Class Variable Access and Assignment
Christopher Subich
csubich.spam.block at spam.subich.block.com
Fri Nov 4 14:46:39 EST 2005
Bengt Richter wrote:
>
> It might be interesting to have a means to push and pop objects
> onto/off-of a name-space-shadowing stack (__nsstack__), such that the first place
> to look up a bare name would be as an attribute of the top stack object, i.e.,
>
> name = name + 1
>
Don't be that specific; just unify Attributes and Names.

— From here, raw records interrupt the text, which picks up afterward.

Relaxed structures: Y2GaVO7

In Y2GaVO7, every Ga atom was replaced by Al or In. Each began in the structure of Y2GaVO7, and the atoms and the lattice relaxed within its symmetry.

Y2AlVO7 (Cm), held on the lattice of Y2GaVO7, relaxed in PBEsol (ABINIT):
{"group": "Cm", "cell": {"a": 6.874, "b": 9.235, "c": 5.051, "beta": 102.19}, "sites": [["Al", "2a", 0.2384, 0, 0.4036], ["O", "2a", 0.1053, 0.5, 0.2839], ["O", "2a", 0.4054, 0, 0.7245], ["O", "2a", 0.4985, 0.5, 0.5097], ["O", "4b", 0.234, 0.1599, 0.2056], ["O", "4b", 0.2639, 0.3465, 0.7833], ["V", "2a", 0.2743, 0.5, 0.593], ["Y", "4b", 0.4911, 0.1898, 0.0037]]}
Relaxed surfaces of InSi3Bi (P21/m)

Miller indices refer to the conventional cell with roughly a = 6.7 Å, b = 3.8 Å, c = 8.8 Å, beta = 101.0°. A slab's termination, or an adsorbate's site, needn't be the most stable one. Unless it was free, the lattice is the bulk crystal's, which may come from another functional.

A (10-1) slab (6 Bi, 6 In and 18 Si atoms), relaxed in r2SCAN+rVV10:
30
Lattice="3.6868 0 0 0 9.9664 0 0 0 31.2231" pbc="T T F"
In 2.765 1.586 7.21
Si 2.765 8.887 8.047
Bi 0.922 4.313 8.127
Si 0.922 7.854 9.271
Si 2.765 6.149 9.557
Si 0.922 2.091 9.775
Si 2.765 0.417 9.965
Si 0.922 9.229 11.251
In 0.922 5.816 11.795
Bi 2.765 3.04 11.853
In 2.765 8.206 13.152
Bi 0.922 1.121 13.884
Si 2.765 5.296 14.027
Si 0.922 4.19 15.297
Si 0.922 8.437 15.427
Si 2.765 2.564 15.796
Si 2.765 6.812 15.926
Si 0.922 5.705 17.196
Bi 2.765 9.88 17.339
In 0.922 2.795 18.071
In 2.765 5.185 19.428
Bi 0.922 7.961 19.37
Si 2.765 1.773 19.972
Si 0.922 0.618 21.258
Si 2.765 8.911 21.448
Si 0.922 4.853 21.666
Si 2.765 3.147 21.952
Bi 2.765 6.689 23.096
Si 0.922 2.114 23.177
In 0.922 9.415 24.013

Relaxed structures: W2Se3Te

Sheets with different numbers of (100) layers were taken from layered W2Se3Te, stacked as in the bulk. Indices refer to the conventional cell of the ordered crystal (C2/m). On the hexagonal axes of the simpler crystal in which Se and Te aren't told apart, (100) is of the type {0001}. Each sheet stands free in vacuum, and its atoms and in-plane lattice relaxed.

W2Se3Te (C2/m), relaxed in PBE+D3(BJ) (VASP):
{"group": "C2/m", "cell": {"a": 26.748, "b": 3.336, "c": 5.762, "beta": 101.54}, "sites": [["Se", "4i", 0.0653, 0, 0.7443], ["Se", "4i", 0.1919, 0.5, 0.3614], ["Se", "4i", 0.1932, 0, 0.8653], ["Te", "4i", 0.0566, 0.5, 0.2379], ["W", "4i", 0.1289, 0.5, 0.9672], ["W", "4i", 0.1294, 0, 0.4746]]}

A sheet of W2Se3Te (C2/m), 1 layer, relaxed in PBE+D3(BJ) (VASP):
6
Lattice="3.3416 0 0 0 5.7748 0 0 0 16.5795" pbc="T T F"
Te 1.671 1.063 6.499
Se 0 3.953 6.731
W 0 2.05 8.404
W 1.671 4.893 8.4
Se 1.671 1.06 10.044
Se 0 3.96 10.084

A sheet of W2Se3Te (C2/m), 2 layers, relaxed in PBE+D3(BJ) (VASP):
12
Lattice="3.3388 0 0 0 5.7695 0 0 0 23.1381" pbc="T T F"
Te 1.669 1.061 6.491
Se 0 3.948 6.723
W 0 2.046 8.396
W 1.669 4.888 8.392
Se 1.669 1.059 10.038
Se 0 3.954 10.074
Se 0 2.031 13.1
Se 1.669 4.905 13.064
W 1.669 1.044 14.742
W 0 3.972 14.746
Se 1.669 4.911 16.415
Te 0 2.029 16.647

Relaxed surfaces of InSiS3 (P-31m)

Miller indices refer to the conventional cell with roughly a = 6.3 Å, c = 7.2 Å. A slab's termination, or an adsorbate's site, needn't be the most stable one. Unless it was free, the lattice is the bulk crystal's, which may come from another functional.

A (0001) slab (4 In, 12 S and 4 Si atoms), relaxed in r2SCAN+rVV10:
20
Lattice="6.2089 0 0 -3.1044 5.377 0 0 0 24.2481" pbc="T T F"
S 4.145 0 7.17
S 1.032 1.787 7.17
S -2.073 3.59 7.17
Si 0 0 7.724
In 3.104 1.792 8.851
In 0 3.585 8.851
Si 0 0 9.978
S 2.064 0 10.532
S -1.032 1.787 10.532
S 2.073 3.59 10.532
S 4.145 0 13.716
S 1.032 1.787 13.716
S -2.073 3.59 13.716
Si 0 0 14.27
In 3.104 1.792 15.397
In 0 3.585 15.397
Si 0 0 16.524
S 2.064 0 17.078
S -1.032 1.787 17.078
S 2.073 3.59 17.078
Relaxed structures: Sr3CuFe2O6

The amount of As in Sr3CuFe2O6 was varied, by putting it in place of one O atom (site 1 of 4) in cells of 24 and 12 atoms. In each cell the atoms and the lattice relaxed.

As substituting for O (site 1 of 4) in Sr3CuFe2O6 (Pmmm), 16.7% As, spin-polarized, relaxed in PBEsol (VASP):
12
Lattice="3.4036 0 0 0 3.8981 0 0 0 13.7522" pbc="T T T"
O 0 0 0.624
Sr 1.702 1.949 0.662
O 0 1.949 2.511
Fe 0 0 2.572
O 0 0 4.423
Sr 1.702 1.949 4.54
Cu 0 0 6.414
O 0 1.949 6.41
O 0 0 8.275
Sr 1.702 1.949 8.399
As 0 1.949 11.399
Fe 0 0 12.533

Instead of the 'name' X referring to locals()['X'] or globals()['X'],
have a hidden "namespace" object/"class", with lookups functioning akin
to class inheritence.
This would allow, in theory, more uniform namespace behaviour with outer
scoping:
x = 1
def f():
x += 1 # would work, as it becomes
setattr(namespace,'x',getattr(namespace,'x')+1), just like attribute loookup
Also, with a new keyword "outer", more rational closures would work:
def makeincr(start=0):
i = start
def inc():
outer i
j = i
i += 1
return j
return inc
From a "namespace object" point of view, 'outer i' would declare i to
be a descriptor on the namespace object, such that setting actions would
set the variable in the inherited scope (getting actions wouldn't
actually need modification, since it already falls-through). At the
first level, 'outer' would be exactly the same as 'global' -- indeed, it
would be reasonable for the outer keyword to entirely replace global
(which is actually module-scope).
As it stands, the different behaviours of names and attributes is only a
minor quirk, and the fix would definitely break backwards compatibility
in the language -- it'd have to be punted to Py3k.